Microsoft’s new Edge and Google Chrome are very similar, as both are built on the Chromium platform with Blink as the default web rendering engine.
Microsoft dumped its own web browsing platform for Chromium as Edge wasn’t a part of many standard testing routines by website owners. The compatibility problems gradually increased and users were not happy with Edge’s slow performance. The negative feedback and low usage ultimately deemed Microsoft to adopt Chromium.
Edge’s compatibility has improved measurably after the switch, but Google services are still targeting Edge with scary warnings. In the past, Google has displayed a warning when users opened services such as Google Teams, Gmail, Google Docs and YouTube Music in Edge.
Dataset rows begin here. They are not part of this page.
First-principles data

At the r²SCAN level, a Ba3Sb2O8(10-11) slab (R-3m) shows a surface formation energy of 0.60 J/m².
According to r²SCAN, BaSiP2O8 (C2/m) has a volume of 12.5 Å³ per atom.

DFT results

Formula	Space group	Case	Functional	Result	experimental value
KRhSe2	R-3m	on the lattice of RbRhSe2	HSE06 hybrid DFT	theoretical lowest direct bandgap 1.939 eV	-
CdZn4SSe4	R3m, No. 160	-	HSE06 hybrid DFT	theoretical lowest direct bandgap 1.859 eV; hole effective mass (harmonic mean over directions) 0.423 mₑ	-
Rb3SbTe3	R3m, No. 160	keeping the Cs3SbTe3 lattice	GW (G0W0@r2SCAN)	theoretical lowest direct bandgap 2.395 eV	-
alpha-quartz GeO2	P3121, No. 152	[1-100] axis strained uniaxially by -0.8%	HSE06 hybrid DFT	theoretical lowest direct bandgap 5.528 eV	unstrained GeO2 (hexagonal, quartz type, P3121): band gap = 6.6 eV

Simulation summary

r2SCAN+rVV10 predicts that copper aluminum disulfide (101) [I$\bar{4}$2d] covered by zirconium(10$\bar{1}$1) [P6$_3$/mmc] has a shortest distance across the interface of 2.52 Å and an interfacial dipole energy of -0.517 eV.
Computed values

Within B3PW91, LuCuO2 [R-3m] ((10-10)-plane biaxial strain: +2%, cell clamped out of plane) is found to have a computed minimum direct band gap of 4.567 eV.
Sc3TiAu4 [P4/mmm] (at the lattice parameters of Sc3TiIr4) was studied in DFT (PBEsol), where its electronic density of states near the Fermi level (within about 0.2 eV) equals 0.890 states/eV per atom.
{"formula": "trigonal PtGe", "sg": "No. 164", "case": "constrained to the SnGe lattice", "xc": "DFT-r2SCAN", "average nearest-neighbour interatomic distance [Å]": 2.469, "average Pt-site bond length (4 nearest neighbors) [Å]": 2.499}
{"formula": "orthorhombic PbCl2", "sg": "No. 64", "xc": "GW (G0W0 from PBE)", "theoretical band gap Eg [eV]": 4.47, "measured": "PbCl2 (Pnma): band gap 4.86 eV (probably a direct gap, at an unstated temperature, from optical spectra, on microcrystals embedded in NaCl)"}
{"formula": "Y3Sc2In3N8", "sg": "Cm", "case": "+3% biaxial strain in the (010) plane", "xc": "DFT-r2SCAN", "mean in-plane stress σ∥ (positive = tensile) [GPa]": 10.60}
{"formula": "body-centered cubic Ni", "xc": "DFT-PBE", "volume per atom [Å^3/atom]": 11.0, "measured": "Ni (Fm-3m): volume 10.94 Å³/atom (293 K, diffraction)"}
{"formula": "trigonal HfSSe", "sg": "No. 156", "case": "(0001) in-plane biaxial strain of -1%", "xc": "PBE+D3(BJ)", "volume per atom [Å^3/atom]": 22.5}
{"formula": "orthorhombic VCr3N4", "sg": "No. 47", "xc": "PBE+rVV10L", "remark": "not the ground state; doubtful: it includes the strain energy of another functional's geometry", "E_f [eV per atom]": -0.63}
{"formula": "monoclinic Pb5CdSe6", "sg": "No. 12", "xc": "DFT-PBEsol", "volume per atom [Å^3/atom]": 27.4}
{"formula": "Ta2Si4C5Ge", "sg": "P3m1", "xc": "SevenNet-0 (machine-learned potential)", "remark": "doubtful: it includes the strain energy of another functional's geometry", "E_f [eV per atom]": -0.08}
{"formula": "monoclinic Zr5C3Si2", "sg": "No. 12", "case": "at a pressure of 3 GPa", "xc": "DFT (LDA)", "theoretical band gap Eg [eV]": 0.00}
{"formula": "zinc-blende CdSe", "sg": "F-43m", "xc": "PBE+U", "shear modulus (VRH average) [GPa]": 15.07, "E_Hill [GPa]": 40.69, "elastic modulus C11 [GPa]": 56.87, "elastic modulus C12 [GPa]": 39.49, "elastic modulus C44 [GPa]": 21.79, "measured": "CdSe (F-43m): Young's modulus 53 GPa (film, on GaSb (211)B substrate, nanoindentation); CdSe (P63mc): shear modulus 15.3 GPa"}
{"formula": "hexagonal GaAs", "sg": "No. 194", "xc": "GFN1-xTB (tight binding)", "shear modulus (VRH average) [GPa]": 15.98, "E_Hill [GPa]": 44.34, "energy difference ΔE with respect to the zincblende phase [meV atom⁻¹]": 258.1, "measured": "GaAs (phase not stated): shear modulus 46.6 GPa (isotropic average); GaAs (zincblende, F-43m): Young's modulus 120 GPa"}
{"formula": "rhombohedral Mg2TiGeO6", "sg": "No. 146", "xc": "SevenNet-l3i5+D3(BJ) (machine-learned potential)", "volume per atom [Å^3/atom]": 10.1}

{"compound": "PbSnSeTe", "space_group": "P3m1, No. 156", "method": "r2SCAN+rVV10", "mass per unit volume [g/cc]": 5.968, "average nearest-neighbor distance ⟨d_NN⟩ [Å]": 2.864, "cell length a [Å]": 4.095, "lattice constant c [Å]": 20.40, "average nearest-neighbor distance at the 4-coordinate Pb site [Å]": 3.154}
{"compound": "ordered In0.25Ga0.75As0.75Sb0.25", "space_group": "P3m1, No. 156", "method": "DFT-PBEsol", "mass per unit volume [g/cc]": 5.446, "average nearest-neighbor distance ⟨d_NN⟩ [Å]": 2.506, "cell length a [Å]": 4.152, "lattice constant c [Å]": 13.69, "average nearest-neighbor distance at the 4-coordinate As site [Å]": 2.534}
{"compound": "MoSi2-type Zr2Pd", "space_group": "I4/mmm, No. 139", "method": "DFT (r2SCAN)", "mass per unit volume [g/cc]": 7.985, "average nearest-neighbor distance ⟨d_NN⟩ [Å]": 2.902, "cell length a [Å]": 3.335, "lattice constant c [Å]": 10.80, "average nearest-neighbor distance at the 12-coordinate Pd site [Å]": 3.046, "experiment": "a = 3.306, c = 10.894 Å (MoSi2 type); Zr2Pd (amorphous): density = 7.84 g/cm³ (melt-spun metallic glass, nominal composition)"}
{"compound": "CdSn2ZnO4", "space_group": "Imm2", "method": "HSE06+D3", "mass per unit volume [g/cc]": 5.865, "average nearest-neighbor distance ⟨d_NN⟩ [Å]": 2.090, "cell length a [Å]": 5.460, "lattice constant b [Å]": 5.607, "lattice constant c [Å]": 8.863, "average nearest-neighbor distance at the 4-coordinate Cd site [Å]": 2.225}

As the industry experts have pointed out, Google uses ‘user agent string’ to identify and block Microsoft Edge. User-agent is the part of the browser that identifies itself to websites including the browser version number you are using.
The user agent is often abused by some companies and it has become a problem for both users and browser makers over the past decade.
Google has once again abused user agents and the company is displaying a security warning when Chrome web store is accessed from Edge. It looks like Google has quietly implemented user-agent sniffing on the Chrome web store that specifically targets Microsoft’s new browser.
If you change the user-agent, the absurd error goes away automatically. It’s also worth noting that Google is not displaying the error in other Chromium browsers such as Opera and Brave.
Google’s warning doesn’t actually affect Edge’s ability to use and run Chrome extensions securely. You can still install the extensions as you do normally, but there is a possibility that security warnings like this could scare users away from Edge.
Last year, Google said it’s not blocking Microsoft Edge, but rather not whitelisting it until Edge comes out of beta.
Over the past few years, user agents battle has become even more complicated and web browser companies are changing their user agent to avoid compatibility problems.
In the past, makers of Chromium-based Vivaldi browser also complained about how ‘mistakes’ caused by Google disrupted its browser.
Microsoft Edge changes its user agent for Google’s websites to avoid being detected as Edge. Vivaldi, on the other hand, said its updated browser no longer includes its own branding in the user agent.